A $200 tailored suit beats a $10,000 one that doesn't fit
Fredrik takes "dress the part" to the extreme, and I mean that as a compliment. The line that stuck with me: a $200 suit from Macy's, tailored to you, beats a $10,000 Tom Ford that hangs wrong. I learned this early in my career and I still tell my agents this. Get the tailoring done. Wear good shoes. I wear bright, sometimes mismatched socks now — small thing, but it's part of the same idea. Look like you take the job seriously, in the specific details most people skip.
Sleep beat me this morning
Fredrik walks through his entire day like he's training for a fight — when he wakes up, how tight his calendar is, and if it's not tactful, he gets anxious. He wakes up around 5:30. I wake up earlier, but that's not the point. The point is what you do with the time. He also takes sleep seriously, and this one hit me hard because I recorded this review after six hours of sleep, at 6:45 in the morning, with a bike ride still ahead of me. One bad night doesn't hurt you. A pattern of them will cost you on the day you can least afford it. That's the discipline I need to actually adopt instead of just admire.
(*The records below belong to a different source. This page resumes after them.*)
Q: What does PW91 give for Mg$_{2}$SSe in No. 166?
A: The computed largest energy gap near the Fermi level is 1.973 eV and the computed electronic gap between occupied and empty levels is 1.973 eV.

Q: What does GGA-PBE give for the (100) TiFeSb$_{4}$ surface in No. 97 (6.6 Å thick film)?
A: The workfunction is 4.80 eV.

Q: What does PET-OMat-S (machine-learned potential) give for the (010) K$_{2}$PtS$_{2}$ surface in No. 71 (10.3 Å thick film)?
A: The surface energy γ is 0.46 J/m2.

Q: What does GGA-PBEsol give for Si substituting for P in In3PAs2 in P3m1 (1 in 4)?
A: The lattice parameter a is 4.256 Å, the lattice parameter c is 10.46 Å, the average of the 4 shortest interatomic distances from the doping site is 2.567 Å and the per-atom volume change ΔV/V$_{0}$ is 0.267 %.

Task: estimate the HSE result for wolframite-type ScTaO4 in P2/c.
Answer: computed band-gap energy 5.76 eV

Task: estimate the LDA result for SiGeN$_{2}$O in No. 4.
Answer: lattice parameter a 5.330 Å, unit-cell parameter b 4.951 Å, lattice parameter c 5.348 Å, ρ 3.811 g/cm^3, mean nearest-neighbour distance 1.685 Å and angle β between the conventional lattice vectors a and c 116.6 degrees

Task: estimate the LDA result for a neutral interstitial O atom ($\mathrm{O_{i}}$) in Zr$_{3}$MoC$_{4}$ in No. 166 (32-site supercell).
Answer: DOS within ~0.4 eV of E$_{F}$ 0.250 states/eV per atom

Q: What does GGA-PBE give for the (11-20) Li$_{3}$InGa surface in No. 160 (11.5 Å thick film)?
A: The mean nearest-neighbour distance is 2.750 Å, the distance between the top and bottom atomic planes of the slab is 9.966 Å and the shortest nearest-neighbor distance is 2.694 Å.

Task: estimate the HSE result for a neutral H self-interstitial ($\mathrm{H_{i}}$) in sodium sulfhydrate in No. 11 (36-site supercell).
Answer: computed largest energy gap near the Fermi level 1.917 eV, computed electronic gap between occupied and empty levels 1.483 eV, M$_{tot}$ per cell 1 Bohr magnetons and maximum spin magnetic moment on a single atom 0.312 Bohr magnetons

Task: estimate the GGA-PBEsol result for the (100) PtNiAl$_{2}$ surface in No. 4 (4.7 Å thick film).
Answer: surface energy γ 1.77 J/m2

Task: estimate the r2SCAN+rVV10 result for the (010) zirconium diphosphide surface in No. 62 (7.0 Å thick film).
Answer: workfunction 4.55 eV

Q: What does r²SCAN give for the (010) Ti$_{2}$SnGeO$_{8}$ surface in No. 71 (9.8 Å thick film)?
A: The surface energy γ is 1.25 J/m2.

Q: What does LDA (VWN) give for Pt on the Ni site ($\mathrm{Pt_{Ni}}$) in NiCuAl in No. 156 (1 in every 9 substituted)?
A: The DOS within ~0.4 eV of E$_{F}$ is 0.579 states/eV per atom.

Task: estimate the GGA-PBE result for a neutral vacancy on the O sublattice ($\mathrm{V_{O}}$) (next to 2 Al and 2 Co) in Co$_{2}$AlO$_{4}$ in No. 74 (28-site supercell).
Answer: M$_{tot}$ per cell 0.001 Bohr magnetons and maximum spin magnetic moment on a single atom 2.449 Bohr magnetons

Task: estimate the LDA result for the (010) hafnium(IV) oxide surface in No. 18 (5.1 Å thick film) (remark: doubtful: it includes the strain energy of another functional's geometry).
Answer: surface energy γ 2.74 J/m2

Task: estimate the MACE-MPA-0+D3(BJ) (machine-learned potential) result for In$_{3}$Al$_{3}$Sb$_{3}$PAs$_{2}$ in No. 8.
Answer: polycrystalline shear modulus in the Voigt-Reuss-Hill approximation 22.75 GPa, E$_{Hill}$ 60.51 GPa, highest Γ-point phonon frequency of the simulation cell 385.6 cm-1, energy of mixing ΔE$_{mix}$ (reference states: In$_{3}$Al$_{3}$P$_{4}$As$_{2}$ and In$_{3}$Al$_{3}$Sb$_{4}$As$_{2}$, both in space group Cm) 11.46 meV/atom, Poisson's ratio (Hill) 0.330 and Vickers hardness (empirical model) 3.436 GPa

Task: estimate the GGA-PBEsol result for LiGe$_{2}$N$_{3}$ in No. 36.
Answer: ΔH$_{f}$ -0.43 eV per atom

Q: What does r²SCAN give for substitutional Sn ($\mathrm{Sn_{Co}}$) in cobalt metal in No. 225 (1 in every 27 substituted) (remark: doubtful)?
A: The M$_{tot}$ per cell is 47.15 Bohr magnetons.

Q: What does optB88-vdW give for In$_{3}$Ga$_{3}$SbAs$_{5}$ in No. 8 (remark: doubtful: it includes the strain energy of another functional's geometry)?
A: The energy of mixing ΔE$_{mix}$ (reference states: InGaSb$_{2}$ and InGaAs$_{2}$, both in space group R3m) is -4.812 meV/atom.

Q: What does GGA-PBEsol give for the (11-20) surface of NbSi2C3 in P3m1 (6.3 Å film)?
A: The VBM depth below vacuum is 4.27 eV.

Q: What does GGA-PBEsol give for N substituting for C (site 3 of 5) in SnSi4C5 in R3m (20% N)?
A: The lattice parameter a is 3.187 Å, the lattice parameter c is 38.52 Å, the average of the 4 shortest interatomic distances from the doping site is 1.910 Å and the per-atom volume change ΔV/V$_{0}$ is -0.929 %.

Task: estimate the GGA-PBE result for the (010) C54 titanium digermanide surface in No. 70 (10.8 Å thick film).
Answer: mean nearest-neighbour distance 2.626 Å, distance between the top and bottom atomic planes of the slab 9.904 Å and shortest nearest-neighbor distance 2.576 Å

Q: What does PBE+D3(BJ) give for Cs$_{2}$AgBiI$_{4}$Br$_{2}$ in No. 139?
A: The effective mass of electrons is 0.23 mₑ.

Q: What does HSE06@PBE give for gallium monotelluride in No. 160?
A: The computed band-gap energy is 0.48 eV.
Experimentally, GaTe (layered, C2/m) has a band gap of 1.8 eV (0 K).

He also spends real time on the managerial side — bonuses, giving back to your team, making the job fun and not just serious all the time. That's a note I'm taking directly into how I run my own company.
Who should read it
This isn't a beginner's real estate book, and it's not for everyone. If you resent people who talk openly about their success, skip it. If you're brand new to real estate with no baseline knowledge of the business, a lot of it won't land yet. But if you've got a few years in — I'm going on seven — and you want the confidence, the polish, and the managerial edge from someone who's genuinely number one in New York City, pick it up.